Achieving, Caring, Enjoying

Outdoor Learning

Outdoor provision is an integral part of our learning environment at Lowther Endowed School and is another area that we have invested into.  The children in Reception and Year 1 have full access to this, whatever the weather!  Every child has their own waterproof puddle suit and wellies.  


Visitors are always surprised by how large our outdoor space is!  We know that we are extremely lucky and this is why we ensure it is used to enhance learning experiences.  Our large wildlife area is full of different trees, willow, and plenty of birds and minibeasts!  Also, the area allows children to navigate the uneven space, requiring balance and coordination.   The children quite often enhance their play in this area with small world creatures, spades to transfer the stones, and wheelbarrows to collect and transport water.

 

‘Mess is best'


Outside, we are lucky enough to have our own open-ended exploration area: mud kitchen, water station, muddy pits, and large tire.  In the area, children enjoy using skills such as grinding, mixing, stirring, pouring, filling, juicing, cutting, and mashing, as they experiment with leaves, moss, grass, herbs, mud, and anything else they can get their hands on!

FOREST SCHOOL

 

This year, after many years of using external providers, we have started to teach our own Forest School activities with Emma Daley (one of our teaching staff), who has been undertaking the full Forest School teaching Practitioners course with Kindling Kindling Play and Training | Playwork | Forest School | Training.  We are further developing a fenced off section of our extensive playing field into our own exploratory wild area.

 

In Forest School sessions, the children love to learn how to build dens and cooking over the campfire is also brilliant.
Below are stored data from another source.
Relaxed structures from a DFT study of interstitial H in amorphous In-Ga-Zn oxide (In:Ga:Zn = 10:1:1)

They can include metastable forms and reference structures, such as a clean host or a free molecule. Learned potentials proposed many of the starting structures, and made any amorphous part.

A periodic cell (Ga6HIn60O105Zn6, charge +1), relaxed in r2SCAN:
178
Lattice="13.3139 0 0 0 13.3139 0 0 0 13.3139" pbc="T T T"
O 1.849 7.759 0.044
O 12.494 2.226 0.081
O 2.4 4.87 0.121
In 13.033 7.855 0.127
O 8.684 10.691 0.146
In 6.242 3.388 0.249
Zn 10.813 5.72 0.188
In 6.265 6.713 0.249
O 1.922 2.367 0.499
In 6.793 9.63 0.604
In 10.287 9.597 0.736
O 12.707 5.69 0.798
O 4.91 8.458 0.931
In 2.982 9.606 0.92
O 6.212 11.629 0.9
O 10.088 0.246 0.994
In 8.214 12.629 0.977
O 4.67 2.28 1.077
In 13.043 11.459 1.052
O 4.881 5.42 1.193
In 0.516 1.168 1.38
In 3.029 6.494 1.374
O 9.591 3.165 1.667
Ga 8.49 4.713 1.656
O 1.393 10.655 1.861
In 2.991 3.473 1.97
O 9.989 5.814 1.968
O 11.413 10.796 2.18
O 6.99 3.626 2.273
O 7.415 6.289 2.256
O 12.764 8.052 2.31
O 6.961 0.46 2.359
O 12.879 13.101 2.473
O 2.761 8.208 2.585
In 5.276 12.203 2.624
O 9.516 9.07 2.681
O 3.822 10.688 2.731
O 2.173 5.236 2.812
O 6.74 9.302 2.778
In 11.932 5.831 2.91
In 10.826 12.778 2.946
In 5.681 2.044 2.988
O 12.062 3.595 3.144
In 5.869 5.238 3.235
O 8.867 11.93 3.214
O 4.229 0.526 3.28
O 1.601 2.007 3.277
Ga 10.329 2.9 3.31
In 4.811 8.686 3.301
In 8.749 7.264 3.434
O 4.372 3.658 3.558
In 11.453 9.165 3.577
Ga 2.111 10.885 3.554
In 1.114 7.849 3.798
O 10 1.212 4.002
O 4.648 6.715 3.991
O 10.675 7.094 4.224
In 7.99 10.242 4.153
In 7.874 0.181 4.322
Ga 2.755 0.87 4.258
O 13.212 6.305 4.427
O 6.385 11.828 4.4
O 1.914 12.516 4.46
In 0.17 3.064 4.57
O 9.537 3.964 4.608
In 3.229 5.332 4.706
O 1.116 9.799 4.695
O 6.694 1.911 4.844
O 11.47 12.345 4.957
O 6.867 5.29 5.085
O 8.371 8.424 5.24
O 4.47 9.591 5.168
Zn 7.727 3.593 5.276
In 0.096 12.669 5.447
O 1.647 4.207 5.463
O 2.18 7.094 5.503
O 11.567 9.419 5.618
O 12.942 1.398 5.818
O 3.298 1.398 5.926
In 10.605 0.632 6.078
O 12.398 4.117 6.12
Ga 10.577 4.207 6.143
In 10.606 7.627 6.238
In 5.361 11.23 6.15
O 4.333 4.077 6.34
O 8.65 13.283 6.254
In 0.499 5.836 6.39
In 5.337 1.954 6.52
In 3.278 8.606 6.526
Zn 2.681 3.139 6.706
O 7.296 10.539 6.681
In 5.814 5.42 6.926
O 9.977 5.728 6.901
In 13.178 9.602 6.895
O 10.211 2.608 7.046
O 5.758 13.152 7.138
O 6.958 3.318 7.163
H 2.867 0.281 7.263
O 12.567 7.378 7.309
In 7.542 8.548 7.273
O 0.387 11.68 7.287
O 4.426 7.104 7.373
O 4.174 10.491 7.735
In 12.581 2.33 7.809
O 1.689 9.199 7.786
In 7.776 12.322 7.876
O 11.447 0.392 8.009
O 1.36 2.894 8.023
O 7.26 6.521 7.969
O 9.536 8.264 7.978
O 1.726 5.917 8.118
O 2.732 13.201 8.165
In 8.52 2.702 8.364
O 4.443 1.878 8.546
In 2.258 11.101 8.518
O 12.402 4.142 8.849
In 9.255 6.149 8.791
Ga 3.353 6.594 8.857
O 12.064 9.643 8.945
Zn 12.933 12.65 8.897
Zn 10.105 9.817 8.991
In 4.845 13.152 9.116
O 8.485 0.797 9.223
O 4.883 5.357 9.176
O 9.241 11.517 9.184
O 6.774 8.831 9.279
In 2.187 1.628 9.425
In 12.43 7.568 9.385
O 6.495 11.825 9.523
O 0.093 1.174 9.649
O 9.497 4.129 9.557
In 1.107 4.553 9.575
Zn 10.276 13.246 9.581
In 5.141 10.035 9.717
In 5.011 3.368 9.815
O 3.842 8.297 9.847
In 6.142 6.949 9.938
O 7.071 3.112 10.075
O 10.785 6.668 10.221
O 0.931 11.422 10.156
O 3.777 11.639 10.203
O 2.84 3.538 10.327
In 11.373 3.863 10.603
O 2.375 6.258 10.563
O 8.074 6.302 10.647
O 11.718 12.36 10.638
In 12.508 10.395 10.926
In 7.404 1.173 11.012
O 9.746 9.583 10.968
In 8.131 10.949 11.039
O 5.331 0.704 11.112
O 0.123 8.307 11.087
O 10.815 1.786 11.204
O 2.324 0.823 11.273
O 13.277 4.396 11.335
In 2.277 8.265 11.289
In 8.328 4.29 11.39
In 12.659 0.768 11.581
In 9.359 7.675 11.621
In 3.604 5.075 11.779
O 5.239 6.41 11.764
O 6.185 10.257 11.751
In 2.24 12.097 11.77
O 4.871 3.357 11.968
O 7.691 12.762 12.126
In 5.476 12.166 12.248
O 2.622 10.106 12.279
O 10.264 4.313 12.35
In 3.693 1.54 12.638
O 8.011 2.399 12.607
O 12.311 9.994 13.008
O 0.461 12.896 12.992
O 7.82 8.006 13.073
O 10.853 7.697 13.16
O 3.735 12.766 13.205
In 10.195 2.131 13.269
In 0.453 4.044 13.26
O 7.606 4.992 13.266

A periodic cell (Ga6HIn60O105Zn6, charge +1), relaxed in HSE06:
178
Lattice="13.3139 0 0 0 13.3139 0 0 0 13.3139" pbc="T T T"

This year, the Hedgehogs class used their own outside woody play area for their activities (but it did rain a lot!) and they learned to paint with their own grass and twig brushes using squashed berries.  Otters class built shelters and learned how the Stone Age people lived in our new Forest School area we are creating, but Badgers had the best fun when they went over to the woods nearby and played games, did scavenger hunts, and constructed their own dens - pretty hard in the frost!